On Mon, 18 Jul 2005, Billy Dodson wrote:

> When you configure vmware to share the same NIC, each guest still gets
> its own IP address. The Host OS will not do any modifying of packets
> destined for a guest machine. You can also assign a physical NIC to
> each guest if you had multiple network cards. But for security testing,
> using one NIC will not cause the problems you are questioning.
>
>
> Billy Dodson
> Network Engineer
> PMM
> (432) 561-7239
> Billy@pmm-i.com
> www.pmm-i.com
>
> -----Original Message-----
> From: Erin Carroll [mailto:amoeba@amoebazone.com]
> Sent: Friday, July 15, 2005 11:01 PM
> To: 'Desai, Dipen'; pen-test@securityfocus.com
> Subject: RE: Suggested lab materials/systems/setup?
>
> I'd considered Vmware for just the reasons you (and others) mentioned
> but since I have the extra hardware lying about I might as well put it
> to use.
> One thing that I need to read up on (or get some info from list members)
> is how Vmware handles socket connections. A lot of the assessment tools
> out there can query raw sockets (either via network or on the host
> depending on type of tool). Since Vmware runs the guest OS in a virtual
> machine, will the host OS layer skew report results or external data
> injection techniques etc?
>
>
> For instance, let's say Windows 2k3 is susceptible to a new tcp/ip
> attack due to the way the 2k3 stack handles things. If I ran a 2k3 guest
> virtual OS under a Linux host OS (which does not have vulnerabilities to
> the same tcp/ip stack weaknesses) would the host OS interfere when
> passing that data to the guest? One hypothetical scenario to help
> illustrate what I mean:
> attacker/tester sends malformed tcp packets to target "2k3" machine.
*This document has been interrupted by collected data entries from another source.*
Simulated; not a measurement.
{"material": "Bi in Pd at 700 K", "family": "solutes at the grain boundaries of liners, plugs and other chip metals", "design": {"metal": "Pd", "solute": "Bi", "kelvin": 700}, "subject": "A solute's segregation to high-angle grain boundaries of a metal", "method": "The DFT code: r²SCAN with PAW at 420 eV and Gaussian smearing of 0.2 eV, extrapolated to none, with spin where the host is Co, and a starting spin on solutes that may keep one. One solute lies in a crystal of 96 to 128 atoms, or at one of three high-angle boundaries in a periodic bicrystal of 80 to 112. The learned potential PET-OMat (or PET-MAD, for Ti, and for O and F in Co, Mo and W) picks up to four sites at each, and DFT relaxes them. The boundaries' widths, the harmonic vibrations and the thermal expansion come from such a potential. White and Coghlan's isotherm combines the sites. Each energy is corrected, from DFT's stress, for the strain that the cell would release if the grain could swell or the boundary widen. The boundary's stiffness is the potential's.", "check_against_measurements": {"summary": "No usable free energy of one solute was found measured in any of these metals, so the checks are on others. On fourteen pairs in Cu, Ni, Al, Pt and Nb, the change between two solutes was 0.28 eV off, against 0.46 for predicting no change, and on ten in Fe it was 0.55 against 0.35, mostly since P and S were 1.1 and 0.7 eV too strong, with nearly every large change in the right direction. The measured values were about 0.6 of ours, so the error grows with the strength. Four pairs in hcp metals were checked, which is too few for a verdict. Ca and Y in Mg (−0.37 and −0.25 eV) were near the −0.32 and −0.27 that we derived from single boundaries' profiles (Mouhib 2024, whose own value from the peak is about −0.16, and Robson 2016). Co and Cr in Zr were too strong by 1.2 and 0.5 eV, against tracer diffusion's −0.07 and 0 (Corvalán Moya 2007), and the cause is unchecked. In an as-grown Ru film, which needn't be at equilibrium, one impurity that segregates in our calculation wasn't enriched at the boundaries (Wang and co-workers). Nothing checks the deepest site or the added volume, and the clean boundaries' energies, which the reports print, failed a check against hot metals, by threefold in W and Mo.", "properties": {"free energy of segregation to the boundaries": {"bar": "unchecked", "least_change_taken_as_resolved": "0.7 eV"}}, "failed": {"a clean boundary's energy": "an error in a change of 0.60 in the logarithm, against a bar of 0.30 and 0.50 for predicting no change"}}, "limits": "Three ordered boundaries stand for a polycrystal's. The sites fill independently, so solutes neither attract nor repel one another, beyond their own images 5 to 10 Å away. Whether the solute would dissolve or precipitate isn't tested. A site is set aside if the boundary rebuilds around it and stays so without the solute. In the small cell one grain can slide about 1 Å towards a solute. Such sites are kept, and their number is rough. A solute with no preference comes out near −0.05 eV, since the sites that are counted can make several monolayers. The boundaries in Ti, hcp Co and Au include twins or other boundaries of low energy, since some that are more general rebuild in the potential. r²SCAN in the DFT code gives hcp Co a fault of −75 mJ/m², against a measured 27 (Korner 1983), and magnetises Pd, which is held nonmagnetic here. The causes are unchecked. A solute with spin starts from one state in each cell, and no lower one is sought. In test cells of non-magnetic metals, of which only Cu's had a grain boundary, other starts lowered none by more than 0.13 eV, except Co in Au (0.7 eV). At the twist boundaries of Ti and hcp Co, the k-mesh lacks some of the cell's symmetry along its long axis, which the DFT code may warn of. The effect wasn't measured.", "values": [{"property": "volume that one dissolved atom adds", "value": 8.187, "unit": "Å³"}, {"property": "free energy of segregation to the boundaries", "value": -0.368, "unit": "eV"}, {"property": "segregation energy at the deepest site that was calculated", "value": -0.523, "unit": "eV"}], "free_energy_of_segregation_eV_by_kelvin": {"400": -0.416, "500": -0.399, "600": -0.383, "700": -0.368, "800": -0.355, "900": -0.342}, "report": "Pd is fcc here, with a = 3.908 Å and a bulk modulus of 184 GPa.\nIn the grain, Bi (in place of one Pd, 12 neighbours at 2.81 Å and the next at 3.92) changes the volume by +8.19 Å³, or +55% of one Pd atom's. The learned potential PET-OMat relaxed that cell, and r²SCAN's forces on it were too small to ask for a further step.\nThe energy to move one Bi from the grain to each site, without vibrations, so that a negative one attracts it. The learned potential PET-OMat picked and first relaxed these sites, and r²SCAN in the DFT code relaxed them further wherever its forces asked for that. A site's number names a place in that clean boundary, and is the same for every solute in this metal. Its count can take in other sites that are nearly alike.\n  Σ5(210) tilt, clean 0.96 J/m² at 0 K:\n    -0.52 eV, counted as 11.7 sites/nm² (in place of one Pd, 0.0 Å from site 2, 10 neighbours at 2.52–2.98 Å and the next at 3.79)\n    -0.51 eV, counted as 5.9 sites/nm² (in place of one Pd, 0.1 Å from site 4, 12 neighbours at 2.86–2.98 Å and the next at 3.91)\n    -0.37 eV, counted as 11.7 sites/nm² (in place of one Pd, 0.2 Å from site 5, 11 neighbours at 2.72–3.03 Å and the next at 3.53)\n  Σ9(221) tilt, clean 0.80 J/m² at 0 K:\n    -0.31 eV, counted as 8.7 sites/nm² (in place of one Pd, 0.0 Å from site 1, with like sites only 2.76 Å apart, 10 neighbours at 2.64–2.80 Å and the next at 3.79)\n    -0.29 eV, counted as 8.7 sites/nm² (in place of one Pd, 0.1 Å from site 3, with like sites only 2.76 Å apart, 11 neighbours at 2.63–3.20 Å and the next at 3.76)\n    -0.23 eV, counted as 8.7 sites/nm² (in place of one Pd, 0.0 Å from site 5, with like sites only 2.76 Å apart, 11 neighbours at 2.76–2.90 Å and the next at 3.38)\n  Σ5(100) twist, clean 0.73 J/m² at 0 K:\n    -0.47 eV, counted as 21.0 sites/nm² (in place of one Pd, 0.0 Å from site 1, with like sites only 2.55 Å apart, 10 neighbours at 2.60–2.90 Å and the next at 3.50)\n    -0.37 eV, counted as 5.2 sites/nm² (in place of one Pd, 0.0 Å from site 2, 12 neighbours at 2.88–2.93 Å and the next at 3.86)\n    -0.10 eV, counted as 21.0 sites/nm² (in place of one Pd, 0.1 Å from site 3, with like sites only 2.72 Å apart, 12 neighbours at 2.73–2.90 Å and the next at 3.83)\nTo the three boundaries together, at 700 K and a quarter of a monolayer, the free energy of segregation is -0.37 eV. It would be -0.49 without the vibrations and thermal expansion, which are the learned potential's, on the structures that it relaxed.", "cells": [{"cell": "clean grain", "k_mesh": [6, 6, 6], "energy_eV": -754458.8097940629, "stress_GPa": [[-0.1881, 0.0, 0.0], [0.0, -0.1881, -0.0], [0.0, -0.0, -0.1881]], "total_site_moment_bohr_magnetons": 0.0, "start_made_by": "the ideal lattice", "start_angstrom": {"symbols": ["Pd", "Pd", "Pd", "Pd", "Pd", "Pd", "Pd", "Pd", "Pd", "Pd", "Pd", "Pd", "Pd", "Pd", "Pd", "Pd", "Pd", "Pd", "Pd", "Pd", "Pd", "Pd", "Pd", "Pd", "Pd", "Pd", "Pd", "Pd", "Pd", "Pd", "Pd", "Pd", "Pd", "Pd", "Pd", "Pd", "Pd", "Pd", "Pd", "Pd", "Pd", "Pd", "Pd", "Pd", "Pd", "Pd", "Pd", "Pd", "Pd", "Pd", "Pd", "Pd", "Pd", "Pd", "Pd", "Pd", "Pd", "Pd", "Pd", "Pd", "Pd", "Pd", "Pd", "Pd", "Pd", "Pd", "Pd", "Pd", "Pd", "Pd", "Pd", "Pd", "Pd", "Pd", "Pd", "Pd", "Pd", "Pd", "Pd", "Pd", "Pd", "Pd", "Pd", "Pd", "Pd", "Pd", "Pd", "Pd", "Pd", "Pd", "Pd", "Pd", "Pd", "Pd", "Pd", "Pd", "Pd", "Pd", "Pd", "Pd", "Pd", "Pd", "Pd", "Pd", "Pd", "Pd", "Pd", "Pd"], "cell": [[11.7243, 0.0, 0.0], [0.0, 11.7243, 0.0], [0.0, 0.0, 11.7243]], "positions": [[0.0, 0.0, 0.0], [0.0, 1.95405, 1.95405], [1.95405, 0.0, 1.95405], [1.95405, 1.95405, 0.0], [0.0, 0.0, 3.9081], [0.0, 1.95405, 5.86215], [1.95405, 0.0, 5.86215], [1.95405, 1.95405, 3.9081], [0.0, 0.0, 7.8162], [0.0, 1.95405, 9.77025], [1.95405, 0.0, 9.77025], [1.95405, 1.95405, 7.8162], [0.0, 3.9081, 0.0], [0.0, 5.86215, 1.95405], [1.95405, 3.9081, 1.95405], [1.95405, 5.86215, 0.0], [0.0, 3.9081, 3.9081], [0.0, 5.86215, 5.86215], [1.95405, 3.9081, 5.86215], [1.95405, 5.86215, 3.9081], [0.0, 3.9081, 7.8162], [0.0, 5.86215, 9.77025], [1.95405, 3.9081, 9.77025], [1.95405, 5.86215, 7.8162], [0.0, 7.8162, 0.0], [0.0, 9.77025, 1.95405], [1.95405, 7.8162, 1.95405], [1.95405, 9.77025, 0.0], [0.0, 7.8162, 3.9081], [0.0, 9.77025, 5.86215], [1.95405, 7.8162, 5.86215], [1.95405, 9.77025, 3.9081], [0.0, 7.8162, 7.8162], [0.0, 9.77025, 9.77025], [1.95405, 7.8162, 9.77025], [1.95405, 9.77025, 7.8162], [3.9081, 0.0, 0.0], [3.9081, 1.95405, 1.95405], [5.86215, 0.0, 1.95405], [5.86215, 1.95405, 0.0], [3.9081, 0.0, 3.9081], [3.9081, 1.95405, 5.86215], [5.86215, 0.0, 5.86215], [5.86215, 1.95405, 3.9081], [3.9081, 0.0, 7.8162], [3.9081, 1.95405, 9.77025], [5.86215, 0.0, 9.77025], [5.86215, 1.95405, 7.8162], [3.9081, 3.9081, 0.0], [3.9081, 5.86215, 1.95405], [5.86215, 3.9081, 1.95405], [5.86215, 5.86215, 0.0], [3.9081, 3.9081, 3.9081], [3.9081, 5.86215, 5.86215], [5.86215, 3.9081, 5.86215], [5.86215, 5.86215, 3.9081], [3.9081, 3.9081, 7.8162], [3.9081, 5.86215, 9.77025], [5.86215, 3.9081, 9.77025], [5.86215, 5.86215, 7.8162], [3.9081, 7.8162, 0.0], [3.9081, 9.77025, 1.95405], [5.86215, 7.8162, 1.95405], [5.86215, 9.77025, 0.0], [3.9081, 7.8162, 3.9081], [3.9081, 9.77025, 5.86215], [5.86215, 7.8162, 5.86215], [5.86215, 9.77025, 3.9081], [3.9081, 7.8162, 7.8162], [3.9081, 9.77025, 9.77025], [5.86215, 7.8162, 9.77025], [5.86215, 9.77025, 7.8162], [7.8162, 0.0, 0.0], [7.8162, 1.95405, 1.95405], [9.77025, 0.0, 1.95405], [9.77025, 1.95405, 0.0], [7.8162, 0.0, 3.9081], [7.8162, 1.95405, 5.86215], [9.77025, 0.0, 5.86215], [9.77025, 1.95405, 3.9081], [7.8162, 0.0, 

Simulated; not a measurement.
{"material": "amorphous Si₆₆Zn₁₈Al₁₆ oxide", "nominal_atomic_percent": {"Al": 5.84, "O": 63.5, "Si": 24.09, "Zn": 6.57}, "how_its_cells_were_made": "The learned potential PET-MAD-S 1.6 cooled 6 melts of about 101 atoms (starting temperature 4000 to 4400 K) at 89 to 96 K/ps, with its pressure corrected to DFT's, to 45% of their starting temperature, and then to 300 K in a few ps. VASP, in r²SCAN+rVV10 without spin, then relaxed each glass's atoms and volume at 0 K. Springs kept the hot anions from pairing. So fast a quench leaves more disorder than a real glass has, and the composition may really crystallise or unmix.", "cell": "Number 3 of 6. One cell's values scatter about the glass's.", "atoms_in_the_cell": {"Al": 6, "O": 64, "Si": 24, "Zn": 7}, "structure": {"method": "A learned potential's quench, last relaxed in r²SCAN+rVV10 by our DFT code.", "cubic_cell_side_angstrom": 11.206, "positions_angstrom": {"Al": [[9.37, 9.27, 1.79], [6.43, 1.47, 7.31], [4.77, 5.73, 2.46], [7.1, 9.87, 10.08], [7.29, 0.7, 1.41], [1.87, 4.83, 8.24]], "O": [[4.45, 9.45, 0.27], [3.39, 4.06, 7.62], [9.26, 4.34, 5.76], [6.03, 1.43, 2.34], [10.22, 1.16, 0.02], [1.6, 1.16, 3.59], [3.87, 0.52, 10.44], [10.07, 8.66, 3.23], [7.27, 2.82, 6.68], [1.47, 4.78, 9.91], [1.45, 8.4, 1.93], [8.23, 2.29, 1.27], [8.32, 10.63, 1.83], [10.49, 3.6, 1.04], [9.26, 6.72, 4.78], [3.36, 10.0, 5.88], [7.1, 6.51, 6.06], [0.8, 3.72, 3.12], [8.24, 8.87, 6.35], [2.34, 6.61, 8.19], [5.77, 1.7, 8.91], [2.74, 0.12, 8.02], [3.6, 2.32, 2.38], [1.28, 2.17, 7.51], [8.24, 4.62, 8.24], [0.47, 5.64, 0.96], [0.48, 7.37, 10.31], [9.47, 4.65, 2.96], [2.31, 10.85, 1.29], [6.59, 8.3, 11.05], [8.77, 10.18, 10.32], [7.61, 0.21, 7.11], [8.1, 6.87, 9.71], [4.33, 7.15, 10.03], [3.09, 5.35, 2.66], [5.28, 4.61, 5.76], [4.9, 1.03, 6.47], [8.96, 7.89, 0.86], [3.82, 8.86, 8.2], [9.42, 6.79, 7.49], [7.32, 5.79, 0.81], [0.63, 4.56, 7.01], [4.17, 0.35, 4.09], [5.19, 2.52, 0.16], [6.47, 0.19, 10.98], [11.12, 10.65, 9.38], [4.75, 6.4, 7.53], [4.72, 7.03, 1.34], [0.37, 7.86, 5.25], [11.19, 2.49, 5.22], [2.01, 9.53, 10.61], [10.18, 5.33, 9.79], [0.14, 6.15, 3.26], [6.64, 9.47, 8.46], [5.4, 6.48, 3.9], [2.88, 5.77, 5.67], [10.4, 1.64, 2.73], [7.33, 4.83, 4.11], [1.38, 9.09, 7.39], [5.94, 9.95, 5.76], [3.11, 2.71, 4.96], [5.57, 4.11, 2.16], [9.92, 2.69, 7.5], [10.86, 9.97, 0.74]], "Si": [[0.38, 2.21, 3.68], [5.08, 2.59, 1.79], [8.89, 5.08, 4.41], [6.22, 5.67, 4.97], [0.37, 5.79, 10.51], [10.73, 7.46, 4.01], [9.02, 5.9, 8.83], [5.33, 1.27, 10.35], [4.65, 10.92, 5.51], [11.0, 4.74, 2.2], [3.82, 7.28, 8.51], [10.16, 10.85, 10.65], [3.16, 1.59, 3.77], [9.87, 2.15, 1.26], [4.07, 5.2, 6.65], [7.83, 7.09, 0.09], [3.25, 10.48, 11.2], [0.12, 3.04, 6.76], [2.8, 9.85, 7.39], [8.49, 7.3, 6.26], [4.96, 7.93, 0.09], [7.1, 9.91, 6.95], [8.6, 3.56, 7.07], [1.27, 9.59, 0.94]], "Zn": [[3.21, 2.07, 6.92], [0.95, 0.61, 8.44], [1.64, 7.2, 6.36], [7.57, 4.16, 1.68], [0.73, 8.72, 9.11], [2.52, 4.46, 4.23], [1.94, 6.66, 2.06]]}}, "density": {"method": "The volume that VASP's r²SCAN+rVV10 gave after the learned potential's quench.", "known_error": "It was 4% from the measured density (root mean square) in 45 oxide glasses and dense films.", "g_per_cm3": 2.73}, "thermal_conductivity": {"method": "Calculated by the harmonic theory of Allen and Feldman, in r²SCAN+rVV10 without spin, by our plane-wave PAW DFT code. That relaxed the cell's atoms again at its volume, to 0.003 eV/Å, and found its force constants by perturbation theory, at 500 eV and Γ. They were interpolated to 4×4×4 wavevectors, with the long-ranged forces of the Born charges. A mode's diffusivity sums its couplings to the others by the heat flux, and we gave that sum's delta function a Gaussian's standard deviation of 1.4 meV, which is four spacings of the lower half of the modes. The modes have Bose–Einstein statistics, and the structure is frozen at every temperature. Anharmonicity, the long free paths of sound waves, any electrons' heat and a film's interfaces are left out.", "known_error": "It usually reads low, and it failed its check on films. For about 55 bulk oxide glasses at room temperature, it gave a median 0.8 of the measured value, and 0.65 to 1.1 for eight in ten. About a quarter of those were measured as diffusivities, which we multiplied by our own heat capacities. For 19 oxide and nitride films the median was 0.8 too, but that range was 0.5 to 1.6, and it predicted the changes between one laboratory's films no better than assuming none. In–Zn and In–Ga–Zn oxides read 0.45 to 0.75, and no oxide of Hf or Zr could be checked. Other temperatures are nearly unchecked, and the cold values can be much lower still, as Si₃N₄'s was at 100 K.", "at_300_k_w_per_m_k": 0.782, "along_x_y_and_z_at_300_k_w_per_m_k": [0.788, 0.734, 0.823], "by_temperature_w_per_m_k": {"100 K": 0.385, "150 K": 0.538, "200 K": 0.645, "250 K": 0.723, "300 K": 0.782, "400 K": 0.863, "500 K": 0.913, "600 K": 0.946}}, "dielectric_response": {"method": "Perturbation theory in r²SCAN+rVV10 by our DFT code, on a shifted 2×2×2 mesh, with the ions' part from the harmonic modes at Γ. One soft mode can dominate that part in a cell.", "known_error": "These weren't themselves checked against measurements. In 356 oxide cells both constants were a median 2% above those of a method in VASP, whose static constant erred by about 25% against measured oxides. That one was 1.6 to 1.8 times too high for five of nine films with much La or Zr, and only 0.4 to 0.6 of the four highest measured constants, those of Nb₂O₅, SrTa₂O₆, LaLuO₃ and a bismuth borate.", "electronic_dielectric_constant": 2.4, "static_dielectric_constant": 5.7, "mean_born_charges_e": {"Al": 2.7, "O": -1.65, "Si": 3.15, "Zn": 2.02}}, "run_times": ["r²SCAN+rVV10 relaxation, perturbation theory with a field and Allen–Feldman sums in our DFT code (101 atoms): 461 s on 16 vCPUs (AMD EPYC)."]}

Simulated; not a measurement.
{"step": "Ti(HI)(NH)* → Ti(NH)* + HI*", "face": "TiN(100)", "about": "Part of a network of reactions for the thermal atomic layer deposition of TiN on itself. The slab was cut from the crystal at rev-vdW-DF2's lattice (a = 4.230 Å), and is 6.4 Å thick, with its lowest 50% of atoms held and N and Ti outermost. In rev-vdW-DF2 it had the lowest surface energy of 6 endings with the film's own formula, of 6 low-index faces that aren't polar, each in its smallest cell. In rev-vdW-DF2's tests of this slab with Cl, CO and an adatom, a finer k-mesh than the energies' moved an energy of adsorption by up to 0.03 eV (1.4%), a wider cell (where the site was the same) by 0.010 eV (0.5%), and more held layers by 0.12 eV (6.2%), where the percentages are of those energies' mean size. Its low work function can bring the program's warning of density in the vacuum, but 7.5 Å more vacuum moved the energies of NH₃, NH₂ and Br by under 0.001 eV (0.1% of their binding). Vibrations are taken on a rigid slab, so by the reduced mass the stretch of a bond to one of its N, other than H's, can be a quarter or more too low.", "method": "Plane-wave PAW DFT in our DFT code. rev-vdW-DF2 made the structures and vibrations, from starts that learned potentials proposed, and r²SCAN+rVV10, optB88-vdW and RPBE are single points on those structures. optB88-vdW is close kin to rev-vdW-DF2, so their agreement shows little, and RPBE has no dispersion, so it binds large fragments too weakly. A star marks what is adsorbed. Each fragment is alone in its cell on a clean face, where a film that grows is crowded and rough. Energies are electronic, with no zero-point energy unless they say so. The slab is Ti48N48, with its lowest 48 atoms held, in a cell of 1.07 nm² by 25 Å, with a dipole correction. Its k-mesh is 2×2 shifted for structures and 3×3 for energies, which are extrapolated from a Gaussian smearing of 0.2 eV. Each energy had a search for lower electronic states. rev-vdW-DF2's also tested for a magnet, and the other methods have spin only where it found one. Reactants and products are each at their lowest found, and apart, from runs that aren't among those timed here. Atoms count as bonded within 1.22 times the sum of their covalent radii plus 0.1 Å, and hollows of different stacking aren't told apart.", "search": "The learned potential PET-MAD began 18 scans and 40 guesses with the bonds half made, and refined the lowest, which it also tried at 24 other places. Another learned potential climbed from 32 copies of the lowest tops. DFT tried 4 of the lowest paths, and a lower one may exist. Moves between sites and conformers are taken to be faster than the step. One calculator jumped between all these structures, which is the likely cause of any warning on its trajectory's energy.", "known_errors": ["Against 15 barriers of small molecules on Ru, Rh, Ir and NiAl, derived from measurements (three are those of functionals that match molecular beams, one of them RPBE), the mean absolute error was 0.41 eV (46% of the mean size) in rev-vdW-DF2, 0.50 (55%) in r²SCAN+rVV10, 0.35 (39%) in optB88-vdW and 0.16 (18%) in RPBE. On average rev-vdW-DF2 put the 7 from the gas 0.56 eV (77%) too low, the 5 splittings on the surface 0.29 eV (31%) too low and the 3 recombinations 0.28 eV (22%) too high. In rev-vdW-DF2, 29 differences between them of over 0.2 eV (0.87 on average) were 58% off, and 86% had the right sign. So rev-vdW-DF2 missed our pass mark (0.2 eV and 25%, with differences under 50% off and 85% right in sign). RPBE met it. Trends between faces are barely tested. No measured case had a halogen, a precursor or a large ligand, or was on Mo or a silicide.", "In all 26 whole reactions that were checked against tabulated enthalpies (of metal halides, carbonyls and RuO₄), all four methods put the way from the gaseous precursor to the film too far uphill, by a mean 1.6 to 1.9 eV a molecule (47% to 57% of the mean size). Their spread doesn't show this error, and how it's shared among the steps is unknown.", "A random 162 steps were searched again on PET-MAD alone, about three times as hard and from another seed. In rev-vdW-DF2 its top was over 0.1 eV lower (about 14% of a typical barrier) in 24, and that much higher in 11. Only 10 of the lower ones were converged saddles that lead to the products, and those were at most 0.5 eV lower.", "As a test of the program alone, VASP made r²SCAN+rVV10 single points on the same structures for 83 steps of smaller fragments without spin. Its barriers differed from our DFT code's by a mean 0.003 eV (0.5% of their mean size), and by at most 0.01."], "outcome": "The top is a saddle that was converged on DFT's forces, with a negative curvature along its mode. DFT relaxations from its two sides gave the structures before and after it.", "top_above_the_reactants_eV": {"rev-vdW-DF2": 0.42, "r²SCAN+rVV10": 0.48, "optB88-vdW": 0.42, "RPBE": 0.49, "range": "0.07 eV, 15% of their mean size (0.06 eV without RPBE)"}, "reaction_energy_eV": {"rev-vdW-DF2": 0.52, "r²SCAN+rVV10": 0.58, "optB88-vdW": 0.52, "RPBE": 0.61, "range": "0.09 eV, 16% of their mean size (0.06 eV without RPBE)", "signs": "agree"}, "rates": {"about": "By transition-state theory, at kT/h over the highest in free energy of the top and the two sides, with no tunnelling, diffusion or count of equivalent paths. Where two fragments meet, a constant is per site, and is to be multiplied by both coverages. The adsorbate's atoms vibrate harmonically on a rigid slab, with imaginary modes and those under 50 cm⁻¹ raised to that, which understates the entropy of what is loosely bound.", "°C": [200, 300, 400], "forward": {"rev-vdW-DF2_zero_point_change_to_the_top_eV": 0.0, "rev-vdW-DF2_prefactor_over_the_top_at_300_°C_per_s": "5.0e+12", "log10_rate_constant_per_s": {"rev-vdW-DF2": [8.1, 9.0, 9.5], "r²SCAN+rVV10": [7.4, 8.5, 9.1], "optB88-vdW": [8.0, 9.0, 9.6], "RPBE": [7.1, 8.3, 9.0], "range": [1.0, 0.7, 0.6], "range_without_RPBE": [0.7, 0.5, 0.5]}}, "backward": {"rev-vdW-DF2_zero_point_change_to_the_top_eV": -0.02, "rev-vdW-DF2_prefactor_over_the_top_at_300_°C_per_s": "8.1e+11", "log10_rate_constant_per_s": {"rev-vdW-DF2": [13.0, 12.9, 12.7], "r²SCAN+rVV10": [13.0, 12.9, 12.8], "optB88-vdW": [13.0, 12.9, 12.8], "RPBE": [13.0, 13.0, 12.9], "range": [0.0, 0.1, 0.2], "range_without_RPBE": [0.0, 0.0, 0.1]}}}, "in_rev-vdW-DF2": {"apart": {"Ti(HI)(NH)*": "Ti to 1 N and 4 Ti; N to 1 Ti", "Ti(NH)*": "Ti to 1 N and 4 Ti; N to 1 Ti", "HI*": "I to 1 Ti"}, "along_the_path": {"before": {"eV_against_the_top_on_the_structures_mesh": -0.43, "parting_Ti1–I2_Å": 2.7, "bonded": "Ti to 1 N and 4 Ti; N to 1 Ti"}, "top": {"eV_against_the_top_on_the_structures_mesh": 0.0, "parting_Ti1–I2_Å": 3.46, "bonded": "Ti to 1 N and 4 Ti; N to 1 Ti"}, "after": {"eV_against_the_top_on_the_structures_mesh": -0.05, "parting_Ti1–I2_Å": 4.1, "bonded": "Ti to 1 N and 4 Ti; I to 1 Ti; N to 1 Ti"}}, "at_the_top": {"bonds_to_the_slab_Å": {"Ti1–N(s)": [1.92], "Ti1–Ti(s)": [2.81, 2.86, 3.14, 3.18], "N4–Ti(s)": [2.05]}, "own_bonds_Å": {"I2–H3": 1.71, "Ti1–N4": 1.81, "N4–H5": 1.02}, "bader_charge_e": -0.09, "bader_charges_e": {"Ti1": 1.08, "I2": -0.09, "H3": -0.13, "N4": -1.31, "H5": 0.36}, "work_function_eV": {"clean": 3.17, "with_it": 3.35}, "d_band_centre_of_the_bonded_atoms_when_clean_eV": 0.79, "largest_move_of_a_slab_atom_Å": 0.21, "wavenumbers_cm-1": "31i 31 46 88 134 181 225 278 306 313 374 498 729 1655 3411", "structure_Å": "Ti1 0.00 0.00 1.96; I2 -0.47 -3.23 3.13; H3 -0.86 -4.37 4.34; N4 -1.80 -0.12 2.08; H5 -2.50 -0.41 2.77; Ti(s) -0.32 2.40 -0.10; Ti(s) -2.05 -0.18 0.04; Ti(s) 0.53 -1.92 -0.09; Ti(s) 2.24 0.68 -0.13; N(s) 0.10 0.23 0.06"}}, "notes": ["In rev-vdW-DF2, r²SCAN+rVV10, optB88-vdW, RPBE the top lies below the reactants or the products, so the barrier is only the rise to the higher of those."], "run_times": ["a search for a fragment's poses with the learned potential PET-MAD (101 atoms): 675 s on 16 vCPUs (Intel Xeon).", "a search for a step's saddles with the learned potential PET-MAD (101 atoms): 1,512 s on 16 vCPUs (Intel Xeon).", "rev-vdW-DF2 search for a saddle and its ends in our DFT code, with the learned potential PET-MAD choosing the steps, 2 runs (101 atoms): 724 to 1,993 s each on 16 vCPUs (Intel Xeon).", "rev-vdW-DF2 relaxation of a slab in our DFT code (96 atoms): 72 s on 16 vCPUs (Intel Xeon).", "rev-vdW-DF2 single point on a slab in our DFT code, with a search for lower electronic states, 3 runs (96 to 101 atoms): 53 to 512 s each on 16 vCPUs (AMD EPYC, Intel Xeon).", "r²SCAN+rVV10 single point on a slab in our DFT code, with a search for lower electronic states, 2 runs (96 to 101 atoms): 141 to 447 s each on 16 vCPUs (AMD EPYC, Intel Xeon).", "optB88-vdW single point on a slab in our DFT code, with a search for lower electronic states, 2 runs (96 to 101 atoms): 53 to 88 s each on 16 vCPUs (AMD EPYC, Intel Xeon).", "RPBE single point on a slab in our DFT code, with a search for lower electronic states, 2 runs (96 to 101 atoms): 42 to 125 s each on 16 vCPUs (AMD EPYC, Intel Xeon).", "searches for saddles and their ends with a learned potential, and not DFT (101 atoms): 19 s on one shared H100.", "rev-vdW-DF2 force constants of an adsorbate by finite differences in our DFT code (101 atoms): 671 s on 16 vCPUs (Intel Xeon)."]}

> Linux host OS (which is not vulnerable) accepts packet, ignoring or
> (worse) dropping the malformed payload portion, and passes it on to the
> guest virtual 2k3 OS. The attack/test fails but in the real world it
> wouldn't.
> Oops.
>
> I'm sure there are other considerations I'm overlooking in regards to a
> Host OS/Guest Virtual OS implementation but this was one of the first
> ones that came to mind.
>
> I'm a big believer in having a lab setup as close to "real life" as
> possible. But if Vmware can reduce the equipment investment and does not
> have issues such as I describe above that would be excellent. Anyone
> have more experience with Vmware that can answer my above questions?
>
> -Erin Carroll
>
>
>> -----Original Message-----
>> From: Desai, Dipen [mailto:ddesai1@ipolicynetworks.com]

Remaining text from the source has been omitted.